Very good curry thighs, and surprisingly easier to make than at first glance even though it has a long ingredients list. I would just say that it’s a little tough to cook it on a large skillet as the recipe calls for because it gets very full. 8 chicken thighs and all that sauce put my 12 inch skillet to its maximum capacity. I’ve made this multiple times and cooking it in a medium pot is much easier.
This was a very easy recipe. I happened to have all of the ingredients on hand. I used boneless skinless chicken thighs. I added a little habeñero powder to the mix to make it on the spicier side. We enjoyed this and will probably make it regularly. Thanks for sharing.
The sauce from this recipe came out great! Didn’t have Chinese spice mix, substituted for 1 tsp cumin + 1tsp cloves. Seared chicken in 2 different pans because 8 chicken things was too crowded for 1. Definitely had better char in the cast iron skillet than stainless steel. After making the sauce and putting thighs back in the pans, I finished cooking in the oven at 400 for about 20 min. Served with coconut rice.

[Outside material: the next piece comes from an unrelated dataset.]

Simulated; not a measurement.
{"series": "C on Ge's site in different crystals, at a charge of 0, as a scatterer of heat", "what_changes": "the host, in order of its own conductivity", "about": "These values are gathered from the members' own records, and the series may have further members that aren't given here. A pair of members is compared in the methods that have both. The methods disagree on it if two put it in opposite orders, each by more than any stated margin, and it's otherwise too close to tell if one is within that margin. Signs are counted likewise. A percentage is null where the mean size is within the margin. Agreement between methods doesn't show that they're right.", "quantities": [{"quantity": "the thermal resistivity that 1e20 defects per cm³ add at 300 K, in m K/kW", "methods_and_checks": ["Each value is from VASP's force constants in that method, our T-matrix for one defect, and phono3py's Boltzmann equation. HSE06 and PBEsol take part of their force constants from r²SCAN, so the three aren't independent. Scattering by free carriers is left out, and for dopants that give them the measured added resistivity is typically four times r²SCAN's. For other impurities r²SCAN's is typically off by a factor of 1.6, either way. Both missed our pass mark of 1.5. Defects nearly always lower the conductivity, so the tally of signs says little here."], "members": [{"member": "Ge", "r²SCAN": 4.76, "HSE06": 4.43, "PBEsol": 4.77}, {"member": "ordered SiGe", "r²SCAN": 5.63, "HSE06": 5.52, "PBEsol": 6.09}], "agreement": {"all methods": {"on_each_member's_sign": {"agree": 2, "disagree": 0}, "on_each_pair's_order": {"agree": 1, "disagree": 0}}, "HSE06 against r²SCAN": {"on_each_member's_sign": {"agree": 2, "disagree": 0}, "on_each_pair's_order": {"agree": 1, "disagree": 0}, "mean_difference": -0.22, "mean_absolute_difference_as_percent_of_the_mean_size": 4.2, "mean_absolute_difference_in_changes_between_members_as_percent_of_their_mean_size": 25.3}, "PBEsol against r²SCAN": {"on_each_member's_sign": {"agree": 2, "disagree": 0}, "on_each_pair's_order": {"agree": 1, "disagree": 0}, "mean_difference": 0.235, "mean_absolute_difference_as_percent_of_the_mean_size": 4.5, "mean_absolute_difference_in_changes_between_members_as_percent_of_their_mean_size": 51.7}}}, {"quantity": "the fall in the conductivity, as a mean over directions, at 300 K with 1e20 defects per cm³, in per cent", "methods_and_checks": ["Each value is from VASP's force constants in that method, our T-matrix for one defect, and phono3py's Boltzmann equation. HSE06 and PBEsol take part of their force constants from r²SCAN, so the three aren't independent. Scattering by free carriers is left out, and for dopants that give them the measured added resistivity is typically four times r²SCAN's. For other impurities r²SCAN's is typically off by a factor of 1.6, either way. Both missed our pass mark of 1.5. Defects nearly always lower the conductivity, so the tally of signs says little here."], "members": [{"member": "Ge", "r²SCAN": 22.3, "HSE06": 22.8, "PBEsol": 19.2}, {"member": "ordered SiGe", "r²SCAN": 41.8, "HSE06": 42.3, "PBEsol": 39.8}], "agreement": {"margin": 1.0, "all methods": {"on_each_member's_sign": {"agree": 2, "disagree": 0}, "on_each_pair's_order": {"agree": 1, "disagree": 0}}, "HSE06 against r²SCAN": {"on_each_member's_sign": {"agree": 2, "disagree": 0}, "on_each_pair's_order": {"agree": 1, "disagree": 0}, "mean_difference": 0.5, "mean_absolute_difference_as_percent_of_the_mean_size": 1.6, "mean_absolute_difference_in_changes_between_members_as_percent_of_their_mean_size": 0.0}, "PBEsol against r²SCAN": {"on_each_member's_sign": {"agree": 2, "disagree": 0}, "on_each_pair's_order": {"agree": 1, "disagree": 0}, "mean_difference": -2.55, "mean_absolute_difference_as_percent_of_the_mean_size": 8.0, "mean_absolute_difference_in_changes_between_members_as_percent_of_their_mean_size": 5.6}}}, {"quantity": "the guest's mean stiffness against being moved alone, as a change in per cent from that of the atom that it replaces", "methods_and_checks": ["Each value is from VASP's force constants in that method, our T-matrix for one defect, and phono3py's Boltzmann equation. HSE06 and PBEsol take part of their force constants from r²SCAN, so the three aren't independent. Scattering by free carriers is left out, and for dopants that give them the measured added resistivity is typically four times r²SCAN's. For other impurities r²SCAN's is typically off by a factor of 1.6, either way. Both missed our pass mark of 1.5."], "members": [{"member": "Ge", "r²SCAN": -3.0, "HSE06": 1.0, "PBEsol": 1.0}, {"member": "ordered SiGe", "r²SCAN": -2.0, "HSE06": 3.0, "PBEsol": 5.0}], "agreement": {"margin": 2.0, "all methods": {"on_each_member's_sign": {"agree": 0, "disagree": 0, "too_close_to_tell": 2}, "on_each_pair's_order": {"agree": 0, "disagree": 0, "too_close_to_tell": 1}}, "HSE06 against r²SCAN": {"on_each_member's_sign": {"agree": 0, "disagree": 0, "too_close_to_tell": 2}, "on_each_pair's_order": {"agree": 0, "disagree": 0, "too_close_to_tell": 1}, "mean_difference": 4.5, "mean_absolute_difference_as_percent_of_the_mean_size": 180.0, "mean_absolute_difference_in_changes_between_members_as_percent_of_their_mean_size": null}, "PBEsol against r²SCAN": {"on_each_member's_sign": {"agree": 0, "disagree": 0, "too_close_to_tell": 2}, "on_each_pair's_order": {"agree": 0, "disagree": 0, "too_close_to_tell": 1}, "mean_difference": 5.5, "mean_absolute_difference_as_percent_of_the_mean_size": 220.0, "mean_absolute_difference_in_changes_between_members_as_percent_of_their_mean_size": null}}}]}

So good! I used a bit less hot curry powder after I felt like it was a bit strong. It ends up being a great curry. I also add slicec onions, potatoes, and carrots so I can eat the curry over rice.
Sooo delicious! I used deboned thighs. Would definitely make this again
I spent 21 days in India in 2016. We ate curry every day. So I have an authentic reference point. This recipe is excellent. I have made it 4 or 5 times. Three times with chicken and once with lamb. Either way the sauce is tongue clapping good. After the first time I used 2 cans of coconut milk instead on one. If you like saucy I recommend doing so.
I spent 21 days in India in 2016. We ate curry every day. So I have an authentic reference point. This recipe is excellent. I have made it 4 or 5 times. Three times with chicken and once with lamb. Either way the sauce is tongue clapping good. After the first time I used 2 cans of coconut milk instead on one. If you like saucy I recommend doing so.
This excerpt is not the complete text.